Menu

Earth Institute Research Projects

Exploring the absolute pressure gauge data from the Cascadia Initiative OBS deployment for transient changes in seafloor elevation

Lead PI: Dr. Spahr C. Webb

Unit Affiliation: Seismology, Geology & Tectonophysics, Lamont-Doherty Earth Observatory (LDEO)

April 2015 - March 2017
Inactive
North America ; Juan de Fuca Plate ; Cascadia
Project Type: Research

DESCRIPTION: Part 1: The proposed work will study the use of pressure gauges for geodetic observations to monitor vertical deformation in the offshore regions of the Cascadia subduction zone. The work could contribute to our understanding of slow-slip seismic events and their potential for the generation of large tsunamis.
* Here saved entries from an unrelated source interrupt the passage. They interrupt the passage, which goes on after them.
First-principles data

According to PBEsol, a 2D form of Nb2CS2 has a work function Φ of 5.62 eV.
According to HSE06@PBE, a 2D form of MoWSeTe3 (C2/m) (2-layer stack) has a calculated smallest direct gap of 1.617 eV.
According to PBEsol, a (111)-oriented surface of antifluorite magnesium germanide (Fm-3m) (14.7 Å slab) has a γ_surf of 0.64 J/m^2.
According to r2SCAN, ZnMg2As2P4 (P-42m) (remark: doubtful: the cell and its end members may not have kept one structure) has a ΔE_mix vs. P-43m Mg3As2P4 and P-43m Zn3As2P4 of 2.580 meV atom⁻¹.
According to PBEsol, substitutional Si on the Al site (Si_Al) (next to 8 Al and 4 Mg) in Al3Mg (Cmmm) (sublattice concentration 1/24) has a ΔE_sub of 0.19 eV.
According to LDA, substitutional S on the P site (S_P) (next to 6 Os and 3 Zr) in OsZrP (P31m) (sublattice concentration 1/9) (remark: doubtful: the average over energy may be far from the value at the Fermi level itself, and can even change the other way) has a D(E) averaged from about 0.4 eV below to about 0.4 eV above EF of 0.470 states/eV per atom.
At the r2SCAN level, the (110) surface of NbO (Pm-3m) (13.8 Å film) shows a γ_surf of 2.40 J/m^2.
At the r2SCAN level, a neutral La vacancy in LaIr3Ge2 (P6/mmm) (36-atom cell) shows a mean radial displacement of the defect's first coordination shell (positive outward) of -0.023 Å and a maximum atomic displacement in the host lattice of 0.309 Å.
At the r²SCAN+rVV10 level, a 2D form of ordered W0.5Mo0.5Se2 (Pmmn) (1-layer slab) shows an EA of 3.77 eV.
According to PBE0, the (11-20) surface of Ga5P3As2 (R3m) (7.9 Å film) has a calculated smallest direct gap of 2.995 eV. As measured, GaP0.6As0.4 (alloy, F-43m) has a smallest direct gap of 2.16 eV (polycrystal, 1e+17 carriers per cm³, 300 K, electroreflectance).
At the PW91 level, B2 AgSc (Pm-3m) (remark: doubtful: it includes the strain energy of another functional's geometry) shows an E_f of -0.28 eV atom⁻¹. As measured, it has a formation enthalpy of -52.5 kJ/mol.
At the PBE+D3(BJ) level, neutral antisite Se on the Mo sublattice (Se_Mo) in MoTaS2Se2 (P-6m2) (24-atom host supercell, chemical potentials taken from the elemental phases) shows an E_form of 4.77 eV.
At the PBE level, a (11-20)-oriented surface of Ti2CN (R-3m) (7.6 Å slab) shows a γ_surf of 3.09 J/m^2.
According to r2SCAN, substitutional O on the As site (O_As) (8-fold site) in Zn4RbAs3 (P4/mmm) (sublattice concentration 1/12) has an a-axis lattice constant of 4.145 Å, a c-axis length of 10.37 Å, an average bond length at the dopant site (8 nearest neighbors) of 2.678 Å and a change in cell volume per atom of -0.917 %.
At the RPBE level, a (010)-oriented surface of beta-iron monoboride (Pnma) (8.8 Å slab) shows a D(E) averaged from about 0.2 eV below to about 0.2 eV above EF of 0.884 states/eV per atom, a spin polarisation near the Fermi level of -42.34 % and a largest single-site spin moment (m_max) of 1.758 μ_B.
According to PBEsol, a (010)-oriented surface of Zn2MgSe3 (Imm2) (12.2 Å slab) has a γ_surf of 0.41 J/m^2.
At the r2SCAN level, ordered W0.5Mo0.5Si2 (P21/m) shows an a-axis lattice constant of 4.517 Å, a b of 4.539 Å and a c-axis length of 7.848 Å.
According to HSE06@PBE, SnSi5C6 (P3m1) has a calculated largest energy gap near the Fermi level of 1.770 eV and a calculated gap between the highest occupied and lowest unoccupied levels of 1.770 eV.
At the PBEsol level, a (001)-oriented surface of Cd2P3I (C2/c) (11.1 Å slab) shows an EA of 4.90 eV.
At the PBEsol+D3 level, a (010)-oriented surface of disilicon dinitride oxide (Cmc21) (11.1 Å slab) shows an EA of 3.56 eV.
At the PBEsol level, substitutional Co on the Cu site (Co_Cu) in SnCu3 (P63/mmc) (doped with 5.56% cobalt) shows a D(E) averaged from about 0.4 eV below to about 0.4 eV above EF of 0.363 states/eV per atom and a spin polarisation near the Fermi level of -5.79 %.
According to vdW-DF-cx, a (100)-oriented surface of CuCo (C2/m) (16.2 Å slab) has a magnetic moment of 0.76 μ_B/atom.
According to SevenNet-l3i5+D3(BJ) (machine-learned potential), a sheet of LaOI (P4/nmm) (1 layer) has an E_f of -2.96 eV atom⁻¹.
At the PBEsol level, PtMn (P4/mmm) (remark: not the ground state; doubtful: two programs disagree under PBEsol) shows an E_f of -0.20 eV atom⁻¹.
According to PBE, substitutional S on the O site (S_O) (site 4 of 4) in Zn2MgO3 (Pmm2) (sublattice concentration 1/24) has an a-axis lattice constant of 3.302 Å, a b of 9.890 Å, a c-axis length of 4.614 Å, an average bond length at the dopant site (4 nearest neighbors) of 2.311 Å and a change in cell volume per atom of 2.362 %.
At the PBE level, substitutional Se on the P site (Se_P) (site 2 of 4) in ordered In0.25Ga0.75P (R3m) (sublattice concentration 1/16) shows an a-axis lattice constant of 4.008 Å, a c-axis length of 39.09 Å, an average bond length at the dopant site (4 nearest neighbors) of 2.589 Å and a change in cell volume per atom of 1.999 %.
According to LDA, a sheet of Bi2Sb2SeTe5 has an ionisation energy of 5.34 eV.
According to HSEsol, the (100) surface of In2AlAs3 (I-4m2) (10.5 Å film) has a calculated smallest direct gap of 1.546 eV.
At the PET-MAD-S 1.6 (machine-learned potential) level, Ga2InAlSb2As2 (Pm) shows an E_f of -0.31 eV atom⁻¹.
At the PBE level, the (11-20) surface of Na3Cl2Br (P-6m2) (8.0 Å film) shows an EA of 2.37 eV.
According to MACE-MPA-0 (machine-learned potential), ZrHf3La4O14 (R-3m) has a bulk modulus B0 of 170 GPa.
According to PW91, a 2D form of ordered InSe0.5S0.5 (P63mc) (3-layer stack) (remark: doubtful) has an ionisation energy of 5.60 eV.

The project will use the Cascadia Initiative?s absolute pressure gauges (APG) data set to develop methods for removing oceanographic noise from the observations to determine what types and time scales can be detected using pressure gauges. Additionally, the project will search for possible vertical deformation that may have occurred during the Cascadia Initiative deployment. The APG records have the potential to detect slow slip events in the accretionary prism, which could change or enhance the understanding of the displacement behavior of these faults and of deformation in the overlying accretionary prism. The results could be applicable to the future data acquired in Cascadia region and elsewhere. Part 2: Funds are provided to study the large Cascadia Initiative (CI) absolute pressure gauge (APG) data set that will allow the use of pressure gauges for geodetic observations to monitor deformation in the offshore regions of the Cascadia subduction zone. The utility of APG data for geodetic observations is limited by high noise levels from oceanographic signals and by the inherent drift in the sensors. The proposed research will use this large data set first to develop methods of removing oceanographic noise from these observations so as to determine what types and time scales of vertical deformation can be detected using pressure gauges. The second component of the research will be to search for possible vertical deformation that may have occurred during the CI deployment. The discovery of seismic slow slip events or similar events beneath the seafloor will likely change or enhance our understanding of the displacement behavior of these faults and of deformation in the overlying accretionary prism. This results will be applicable not only to the data acquired in Cascadia, but also to observations from future ocean bottom seismometer deployments with that are equipped with APGs, which also includes a GeoPRISMS focus site, the Hikurangi (New Zealand) subduction margin.